Thinfinity records vendor sessions — capturing full session video or action logs — and stores recordings in a configurable location separate from the session broker. For cloud-brokered sessions (IDMZ or OCI), recordings can be stored in OCI Object Storage with immutable retention policies that prevent modification or deletion. For on-premises brokered sessions, recordings can be stored on a write-protected NFS share in a segment inaccessible to vendor accounts.

Audit logs capture session initiation time, authenticated user identity, target asset, session duration, and termination method (normal end or administrator termination). These logs satisfy IEC 62443 SR 2.8 audit trail requirements and provide the evidentiary record required for NIS2 incident investigations. Logs export to standard SIEM formats (CEF, JSON) for ingestion into Datadog, Splunk, IBM QRadar, or your SOC platform.

RBAC, Time-Limited Access, and JIT Authorization Integration

Thinfinity’s role-based access control (RBAC) layer allows you to define which assets each vendor identity can reach, which protocols they can use, and which time windows their access is valid. A PLC vendor authorized for Tuesday maintenance on Cell 3 PLCs gets exactly that scope — no other assets, no other protocol, no access outside that window.

For JIT authorization integration, Thinfinity’s access policies can be driven by external authorization sources — a ServiceNow ticket in ‘Approved’ state enables a vendor’s access profile; when the ticket moves to ‘Closed’ or ‘Resolved,’ the access profile is disabled. This integration requires a webhook or API call from your ITSM to the Thinfinity API, but it closes the gap between your maintenance approval process and your access control enforcement.

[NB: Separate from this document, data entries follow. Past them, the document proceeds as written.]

DFT results

PET-OMat-S (machine-learned potential) predicts that Sc2Cu3Zn (P-3m1) has a G_VRH of 23.95 GPa, an E_VRH of 66.18 GPa, an elastic modulus C11 of 129.8 GPa, an elastic modulus C12 of 85.28 GPa, an elastic modulus C13 of 65.26 GPa and an elastic modulus C33 of 146.9 GPa.
HSE06 gives pyrite-type PtP₂ a calculated Eg^dir of 2.185 eV.
PBEsol predicts that Ca8SnGeP2 (I4/mmm) has a V/N of 28.8 Å³/atom.
MACE-MPA-0 (machine-learned potential) gives LaNi₂BiC (Cmcm) a ΔHf of -0.22 eV/atom.
r2SCAN+D3(BJ) gives Mo₃S₃Se₂Te (Cm) (+1.5% biaxial strain in the (001) plane) (remark: without LO-TO splitting) an ω_max(Γ) of 420 cm⁻¹.
vdW-DF-C09 predicts that alpha-AuO₂F₆ (at 2 GPa) has a largest on-site spin moment of 0.504 μB.
HSE06 gives In₃Ga₄As₇ (R3m) a calculated Eg^dir of 0.540 eV.
PBEsol predicts that Ca₂SnPb₃Te₆ (C2) (remark: doubtful: it relaxed to a cell whose proportions differ from the given one's by over 8%) has an orientationally averaged electronic relative permittivity εr,∞ of 18.30 and a direction-averaged n(0) of 4.278.
PET-OMat-S (machine-learned potential) predicts that BeHg₃S₄ (P4̄3m) has a G_VRH of 23.01 GPa, an E_VRH of 60.89 GPa, an elastic modulus C11 of 76.45 GPa, an elastic modulus C12 of 47.76 GPa, an elastic modulus C44 of 31.59 GPa and a largest normal-mode wavenumber at the simulation cell's Brillouin-zone center of 456.2 cm⁻¹.
r2SCAN predicts that LiGaSe2 (I-42d) has a minimum optical phonon frequency ω_min at the Γ point (imaginary modes negative) of 76.11 cm⁻¹, an orientationally averaged electronic relative permittivity εr,∞ of 5.331, a direction-averaged n(0) of 2.309 and a linear birefringence (e-ray index minus o-ray index) of 0.085.
r2SCAN+rVV10 predicts that HfZr₃Ni₂ (P4mm) has a V/N of 18.1 Å³/atom.
PBEsol0 gives In₂CdF₄ (I4/mmm) a calculated Eg^dir of 2.555 eV.
r2SCAN gives CaP₂N₄ (Cc) a me* of 0.92 m₀.
PBEsol gives Pb₂Cd₂SSe₃ (Pm) a V/N of 24.5 Å³/atom.
optB88-vdW predicts that Ba₂SrCa (Cmm2) has a ΔHf of 0.02 eV/atom.
SevenNet-0 (machine-learned potential) predicts that Hg2SnGeP4 (I-4) (on the lattice of Hg2SnGeAs4) (remark: without LO-TO splitting) has an ω_max(Γ) of 259 cm⁻¹.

The access that was approved in your change management system is exactly the access that exists in the network.

Identity Provider Integration for Vendor Account Management

Thinfinity integrates with SAML 2.0, OAuth 2.0, and LDAP identity providers. For vendor access, the recommended configuration is Microsoft Entra ID External Identities or Okta with a dedicated vendor identity domain: vendor employees are onboarded as external guest accounts with MFA enforced, account expiration set to contract end date, and conditional access policies that restrict logins to the Thinfinity portal only — no access to any other corporate resource. When the vendor contract ends, account expiration automatically revokes access without requiring manual deprovisioning.

For high-criticality access scenarios, CyberArk or BeyondTrust can sit between the identity provider and the Thinfinity session — adding privileged access workflow (dual authorization, credential vaulting, session check-in/check-out) for Level 1 OT access. Thinfinity sessions can be launched from within CyberArk or BeyondTrust’s privileged access portal, inheriting the approval workflow and additional audit trail from the PAM layer.